Task instructions
Going through the data below, please show each line containing the string "SevenNet".
*** Data supplied Section Begins ***
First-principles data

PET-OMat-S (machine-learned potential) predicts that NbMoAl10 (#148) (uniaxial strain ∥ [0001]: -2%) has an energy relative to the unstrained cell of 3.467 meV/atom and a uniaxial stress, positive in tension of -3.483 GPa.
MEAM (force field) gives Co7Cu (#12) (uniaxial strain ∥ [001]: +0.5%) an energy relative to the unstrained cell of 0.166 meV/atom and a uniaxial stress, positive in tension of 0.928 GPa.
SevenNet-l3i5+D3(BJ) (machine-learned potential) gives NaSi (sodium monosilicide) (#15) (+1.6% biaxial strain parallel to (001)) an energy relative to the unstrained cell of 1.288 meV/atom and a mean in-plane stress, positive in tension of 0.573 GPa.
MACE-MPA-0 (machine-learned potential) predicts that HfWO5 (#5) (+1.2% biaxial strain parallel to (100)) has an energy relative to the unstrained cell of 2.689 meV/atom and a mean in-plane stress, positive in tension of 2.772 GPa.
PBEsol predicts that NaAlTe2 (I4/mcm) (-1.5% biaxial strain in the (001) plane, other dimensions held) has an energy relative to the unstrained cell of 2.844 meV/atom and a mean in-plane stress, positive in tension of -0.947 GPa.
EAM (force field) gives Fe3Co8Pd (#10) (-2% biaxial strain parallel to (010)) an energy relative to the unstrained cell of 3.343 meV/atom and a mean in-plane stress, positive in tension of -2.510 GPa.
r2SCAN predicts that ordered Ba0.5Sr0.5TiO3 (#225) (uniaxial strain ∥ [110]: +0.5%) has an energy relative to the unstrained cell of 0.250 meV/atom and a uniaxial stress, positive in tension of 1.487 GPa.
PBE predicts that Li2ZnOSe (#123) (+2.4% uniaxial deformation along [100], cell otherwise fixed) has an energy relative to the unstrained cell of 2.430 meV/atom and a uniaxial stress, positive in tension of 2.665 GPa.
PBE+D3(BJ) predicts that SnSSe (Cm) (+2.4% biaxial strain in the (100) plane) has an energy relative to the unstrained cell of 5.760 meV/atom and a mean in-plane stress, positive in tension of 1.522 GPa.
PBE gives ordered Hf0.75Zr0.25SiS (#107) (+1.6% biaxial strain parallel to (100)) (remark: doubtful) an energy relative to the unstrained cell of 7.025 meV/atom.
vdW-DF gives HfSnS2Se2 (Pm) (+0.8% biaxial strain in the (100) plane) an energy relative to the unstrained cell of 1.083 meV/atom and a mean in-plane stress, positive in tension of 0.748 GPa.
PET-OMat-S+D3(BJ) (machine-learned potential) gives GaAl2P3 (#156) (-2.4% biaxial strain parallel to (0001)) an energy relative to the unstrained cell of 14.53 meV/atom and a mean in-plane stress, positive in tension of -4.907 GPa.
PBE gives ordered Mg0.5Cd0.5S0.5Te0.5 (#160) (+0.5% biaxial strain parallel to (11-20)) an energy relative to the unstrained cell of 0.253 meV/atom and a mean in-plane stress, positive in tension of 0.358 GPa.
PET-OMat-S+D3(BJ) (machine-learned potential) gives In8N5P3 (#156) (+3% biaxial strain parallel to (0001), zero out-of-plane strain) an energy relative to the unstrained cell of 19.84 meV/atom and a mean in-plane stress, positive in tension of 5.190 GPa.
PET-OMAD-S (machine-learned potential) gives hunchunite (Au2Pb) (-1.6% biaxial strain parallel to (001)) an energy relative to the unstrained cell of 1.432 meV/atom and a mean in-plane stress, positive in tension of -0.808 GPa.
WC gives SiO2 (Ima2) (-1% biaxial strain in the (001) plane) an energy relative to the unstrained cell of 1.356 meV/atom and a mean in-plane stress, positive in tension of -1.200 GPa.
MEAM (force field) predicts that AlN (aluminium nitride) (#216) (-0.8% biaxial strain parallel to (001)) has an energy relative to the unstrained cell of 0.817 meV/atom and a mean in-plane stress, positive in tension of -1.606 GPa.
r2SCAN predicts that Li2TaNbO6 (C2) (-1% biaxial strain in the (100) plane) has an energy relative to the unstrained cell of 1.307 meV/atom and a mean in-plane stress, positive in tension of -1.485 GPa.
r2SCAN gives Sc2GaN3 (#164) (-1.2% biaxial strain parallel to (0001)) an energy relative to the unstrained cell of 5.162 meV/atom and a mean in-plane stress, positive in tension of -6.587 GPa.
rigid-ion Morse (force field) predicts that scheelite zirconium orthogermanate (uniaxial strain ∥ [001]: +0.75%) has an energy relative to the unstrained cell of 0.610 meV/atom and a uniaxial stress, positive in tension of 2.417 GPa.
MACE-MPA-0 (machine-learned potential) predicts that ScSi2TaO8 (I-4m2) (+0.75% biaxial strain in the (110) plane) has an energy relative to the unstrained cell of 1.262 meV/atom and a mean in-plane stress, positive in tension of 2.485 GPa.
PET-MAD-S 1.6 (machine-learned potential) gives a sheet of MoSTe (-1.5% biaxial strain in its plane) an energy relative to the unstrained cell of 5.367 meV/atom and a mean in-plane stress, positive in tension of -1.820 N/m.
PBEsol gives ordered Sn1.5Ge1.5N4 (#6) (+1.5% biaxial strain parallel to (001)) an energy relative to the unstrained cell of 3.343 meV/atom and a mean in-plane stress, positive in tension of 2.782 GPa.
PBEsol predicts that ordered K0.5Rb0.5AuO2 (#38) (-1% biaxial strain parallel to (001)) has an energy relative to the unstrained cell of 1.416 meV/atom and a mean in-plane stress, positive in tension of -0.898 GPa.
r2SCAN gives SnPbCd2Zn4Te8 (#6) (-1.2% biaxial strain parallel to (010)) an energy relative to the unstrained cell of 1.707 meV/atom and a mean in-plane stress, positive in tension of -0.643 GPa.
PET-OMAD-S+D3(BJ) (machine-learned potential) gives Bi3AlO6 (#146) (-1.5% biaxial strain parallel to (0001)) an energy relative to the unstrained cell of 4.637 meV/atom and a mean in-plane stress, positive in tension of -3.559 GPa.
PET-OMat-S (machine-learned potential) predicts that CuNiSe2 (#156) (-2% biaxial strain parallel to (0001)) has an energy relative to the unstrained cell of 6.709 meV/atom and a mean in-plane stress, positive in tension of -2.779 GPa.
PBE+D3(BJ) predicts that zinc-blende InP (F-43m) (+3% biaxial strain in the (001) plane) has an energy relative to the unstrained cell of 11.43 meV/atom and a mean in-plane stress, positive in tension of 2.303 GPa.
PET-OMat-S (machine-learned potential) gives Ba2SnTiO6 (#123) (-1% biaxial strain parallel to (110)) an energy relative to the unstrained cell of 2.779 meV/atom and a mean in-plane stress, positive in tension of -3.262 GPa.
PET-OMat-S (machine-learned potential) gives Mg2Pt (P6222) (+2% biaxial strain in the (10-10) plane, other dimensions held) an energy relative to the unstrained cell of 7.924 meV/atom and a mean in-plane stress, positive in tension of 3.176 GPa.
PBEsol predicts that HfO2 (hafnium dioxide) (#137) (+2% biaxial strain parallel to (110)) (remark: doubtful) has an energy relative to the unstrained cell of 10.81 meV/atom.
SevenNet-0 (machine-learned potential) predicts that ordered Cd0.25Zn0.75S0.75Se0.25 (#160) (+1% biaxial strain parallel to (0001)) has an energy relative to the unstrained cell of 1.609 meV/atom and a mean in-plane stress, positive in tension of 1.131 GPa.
*** Data supplied Section Ends ***
*** Data supplied Section Begins ***
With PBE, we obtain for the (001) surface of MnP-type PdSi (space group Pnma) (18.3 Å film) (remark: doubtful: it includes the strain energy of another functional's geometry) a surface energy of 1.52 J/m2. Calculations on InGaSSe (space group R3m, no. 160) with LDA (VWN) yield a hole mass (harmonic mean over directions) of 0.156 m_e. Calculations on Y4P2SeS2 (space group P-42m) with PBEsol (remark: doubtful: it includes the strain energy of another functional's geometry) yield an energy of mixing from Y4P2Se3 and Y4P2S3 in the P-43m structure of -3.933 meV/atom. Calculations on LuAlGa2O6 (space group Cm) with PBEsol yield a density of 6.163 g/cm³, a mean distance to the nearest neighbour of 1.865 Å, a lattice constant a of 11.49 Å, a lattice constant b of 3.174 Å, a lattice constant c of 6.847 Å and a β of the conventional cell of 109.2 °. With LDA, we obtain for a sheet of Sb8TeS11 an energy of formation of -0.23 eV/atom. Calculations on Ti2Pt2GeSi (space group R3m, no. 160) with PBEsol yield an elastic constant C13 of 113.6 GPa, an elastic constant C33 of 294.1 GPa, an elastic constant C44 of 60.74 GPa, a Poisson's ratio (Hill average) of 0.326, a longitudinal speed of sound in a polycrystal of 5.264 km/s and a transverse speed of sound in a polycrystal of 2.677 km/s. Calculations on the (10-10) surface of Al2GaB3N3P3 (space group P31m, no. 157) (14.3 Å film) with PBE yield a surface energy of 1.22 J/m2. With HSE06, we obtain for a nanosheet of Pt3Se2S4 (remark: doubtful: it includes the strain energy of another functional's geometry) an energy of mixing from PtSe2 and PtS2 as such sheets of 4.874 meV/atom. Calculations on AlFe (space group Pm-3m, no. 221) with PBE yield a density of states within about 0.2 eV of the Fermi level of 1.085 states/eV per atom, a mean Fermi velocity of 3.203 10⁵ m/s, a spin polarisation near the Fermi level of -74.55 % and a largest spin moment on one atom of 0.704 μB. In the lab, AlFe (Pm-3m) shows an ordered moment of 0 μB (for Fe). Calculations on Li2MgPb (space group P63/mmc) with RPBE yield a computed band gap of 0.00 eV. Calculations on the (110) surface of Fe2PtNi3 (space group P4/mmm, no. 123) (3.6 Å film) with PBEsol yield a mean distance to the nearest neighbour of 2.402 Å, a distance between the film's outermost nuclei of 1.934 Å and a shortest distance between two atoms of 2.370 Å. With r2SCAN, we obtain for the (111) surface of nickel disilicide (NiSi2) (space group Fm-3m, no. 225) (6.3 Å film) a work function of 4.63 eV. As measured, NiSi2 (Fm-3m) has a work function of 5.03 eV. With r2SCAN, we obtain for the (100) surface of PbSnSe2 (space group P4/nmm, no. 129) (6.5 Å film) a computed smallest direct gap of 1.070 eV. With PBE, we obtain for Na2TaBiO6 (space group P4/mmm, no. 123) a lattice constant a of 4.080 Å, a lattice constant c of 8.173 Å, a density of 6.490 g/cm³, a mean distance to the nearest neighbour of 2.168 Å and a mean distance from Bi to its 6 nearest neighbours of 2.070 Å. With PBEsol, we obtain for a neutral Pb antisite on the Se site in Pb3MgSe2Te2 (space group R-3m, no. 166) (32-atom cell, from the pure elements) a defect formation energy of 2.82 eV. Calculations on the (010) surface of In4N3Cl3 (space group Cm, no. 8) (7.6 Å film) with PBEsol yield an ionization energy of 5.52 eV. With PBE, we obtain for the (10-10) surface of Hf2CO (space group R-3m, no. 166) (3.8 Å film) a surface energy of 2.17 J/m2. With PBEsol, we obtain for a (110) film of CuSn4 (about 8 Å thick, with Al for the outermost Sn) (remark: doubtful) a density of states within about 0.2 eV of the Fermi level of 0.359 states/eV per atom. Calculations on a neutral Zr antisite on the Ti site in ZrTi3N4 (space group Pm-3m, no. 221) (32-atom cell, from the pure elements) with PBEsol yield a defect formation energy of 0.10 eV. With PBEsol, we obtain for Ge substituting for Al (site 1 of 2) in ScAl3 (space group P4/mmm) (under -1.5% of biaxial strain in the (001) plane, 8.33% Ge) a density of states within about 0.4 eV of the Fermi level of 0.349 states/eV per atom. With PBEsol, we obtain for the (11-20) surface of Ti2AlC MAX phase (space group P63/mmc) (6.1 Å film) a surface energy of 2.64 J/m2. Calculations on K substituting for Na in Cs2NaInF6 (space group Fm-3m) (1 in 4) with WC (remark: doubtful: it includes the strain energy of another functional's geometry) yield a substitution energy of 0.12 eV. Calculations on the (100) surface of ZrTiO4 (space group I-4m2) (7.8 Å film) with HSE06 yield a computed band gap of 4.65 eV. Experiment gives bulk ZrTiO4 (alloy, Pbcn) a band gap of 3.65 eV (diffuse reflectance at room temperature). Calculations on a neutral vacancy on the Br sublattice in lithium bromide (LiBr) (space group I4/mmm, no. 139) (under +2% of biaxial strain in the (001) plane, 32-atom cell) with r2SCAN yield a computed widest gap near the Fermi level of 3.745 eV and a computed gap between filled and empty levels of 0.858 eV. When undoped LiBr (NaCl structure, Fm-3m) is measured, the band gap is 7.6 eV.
*** Data supplied Section Ends ***
Output of the exercise
SevenNet-l3i5+D3(BJ) (machine-learned potential) gives NaSi (sodium monosilicide) (#15) (+1.6% biaxial strain parallel to (001)) an energy relative to the unstrained cell of 1.288 meV/atom and a mean in-plane stress, positive in tension of 0.573 GPa.
SevenNet-0 (machine-learned potential) predicts that ordered Cd0.25Zn0.75S0.75Se0.25 (#160) (+1% biaxial strain parallel to (0001)) has an energy relative to the unstrained cell of 1.609 meV/atom and a mean in-plane stress, positive in tension of 1.131 GPa.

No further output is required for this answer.